I agree there is a problem in one of the early chapters that asserts that as the sample size increases we should see something *systematic* with the standard deviation of S. More appropriate would be to say that “the sample standard deviation will become more precise as sample size increases”, and not something like “the standard deviation will decrease, on average, as sample size increases”.
Properties of Estimate of Variance, S^2
------------------------------------------------------------
Expected value of S^2
When population mean is known, estimate of variance = S^2 = (sum(Xi-mu))^2/N is unbiased. The expected value of the variance computed this way is equal to the true population variance, E(S^2) = Sigma^2, Where Sigma^2 is the true unknown population variance. Note that as N increases, there is no change to the expectation for S^2, E(S^2).

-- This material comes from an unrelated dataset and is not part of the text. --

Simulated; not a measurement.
{"formula": "NbMnAs", "space_group": "Pnma", "property": "magnetic ground state among collinear orders", "method": {"name": "r²SCAN", "program": "dft", "known_error": "On metals of V to Ni other than oxides and halides in our tests, it told rightly whether a magnet has a net moment or is an antiferromagnet in 82 of 96, made strong magnets' net moments 14% too large on average, and gave moments to 13 of 22 that have no magnetic order. Its competing phases and elements may have used any of our builds. Put on one zero, their energies agreed within 0.13 meV per atom in nine of ten, but about one magnetic run in fifty ended in another state."}, "notes": ["The moments are spins alone, and a site's is that within a sphere whose radius is about 0.4 of its atom's shortest bond.", "Plain r²SCAN's moments in the antiferromagnetic metals that we tested were about right where the measured ones are large, but 1 to 2 μB too high where those are about 2 μB or less. Plain r²SCAN also gives moments, small or large, to many metals that have no magnetic order."], "caution": "Some of these results are doubtful; see the notes after them.", "structure": {"cell": {"a": 6.418, "b": 3.609, "c": 7.787}, "sites": [["Nb", "4c", 0.0362, 0.25, 0.1629], ["Mn", "4c", 0.1409, 0.25, 0.562], ["As", "4c", 0.2648, 0.25, 0.8649]], "relaxed_in": "r²SCAN", "starting_structure": "a calculated one from the Alexandria database"}, "values": {"magnetic_order": "antiferromagnetic", "kind_of_order_is_decided_in_this_method": true, "net_moment_μB_per_formula_unit": 0.0, "site_moments_μB": {"Nb": [0.04, -0.04], "Mn": [2.94, -2.94]}, "list_of_orders": [{"order": "the ground state's order (spins opposed in none of the Mn–Mn pairs at 2.74 Å, all at 4.39 Å, none at 5.79 Å and all at 5.82 Å)", "energy_meV_per_magnetic_atom": -40}, {"order": "spins opposed in none of the Mn–Mn pairs at 2.74 Å, half at 4.39 Å, none at 5.79 Å and half at 5.82 Å", "energy_meV_per_magnetic_atom": -17.5}, {"order": "parallel spins", "energy_meV_per_magnetic_atom": 0}, {"order": "spins opposed in all of the Mn–Mn pairs at 2.74 Å, all at 4.39 Å, all at 5.79 Å and all at 5.82 Å", "energy_meV_per_magnetic_atom": 16.0}]}, "ground_state": {"method": "r²SCAN", "program": "dft", "energy_above_hull_meV_per_atom": 2}, "notes_on_the_results": {"notes": ["By their coarse meshes of k-points, the list's energies can be several meV off.", "Spins are parallel out to 3.61 Å, and opposed in all of the Mn–Mn pairs at 4.34 Å and in all at 4.51 Å. The spins form (100) layers 1.4 to 1.8 Å apart, two up and two down.", "This is the lowest state found from 12 collinear starts. The list's distances and energies, per Mn, are from rougher runs with fewer k-points, on the structure relaxed from parallel spins. With the two compared states relaxed and with the full k-points, this state lies 50 meV per Mn below parallel spins. The list leaves out further states, from +38 up."]}}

When population mean is known, variance = S^2 = (sum(Xi-mu))^2/N is *biased*. The expected value of the variance computed this way is smaller than the true population variance, E(S^2) = Sigma^2*(N-1)/N). Note that (N-1)/N is lower than 1 but approaches 1 as N increases, so this estimator is a little too small on average but rises to match true Sigma^2 as N increases.
When population mean is unknown, variance = S^2 = (sum(Xi-mu))^2/(N-1) is unbiased. The expected value of the variance computed this way is equal to the true population variance, E(S^2) = Sigma^2, so we say it is unbiased. Note that as N increases, there is no change to the expectation for S^2. That is why we apply N-1 to the denominator of the S^2 calculation in practice.
Precision of S^2
How variable is our estimate of S^2 as a function of N? The variance of the sampling distribution of S^2 is given by Variance(S^2) = 2*Sigma^4/(N-1). So as N increases, 1/(N-1) decreases, and the sample estimates of the variance have decreasing variability; they are increasingly more precise. Hence we can say that “the sample standard deviation will become more precise, or less variable, as sample size increases”
Footnote: There is another fine point, meaning of smaller consequence, and not the main point here: By taking the square root to find S = sqrt(var), or a = sqrt(b) where b is an unbiased estimator of a true population quantity, there is a very small downward bias introduced in S as an estimate of Sigma, E(S) < Sigma, by Jensen's inequality, due to the square root being a concave function. The bias in the variance (S^2) is easily corrected (by applying the N-1 as above), but the bias from the square root function to solve for S is more difficult to correct, and depends on the distribution in question. Luckily, it is very small. The error in this approximation decays quadratically (as 1/N2), and so S as an estimate of true population sigma is suited for all but the smallest samples or highest precision: for n = 3 the bias is equal to 1.3%, and for n = 9 the bias is already less than 0.1%.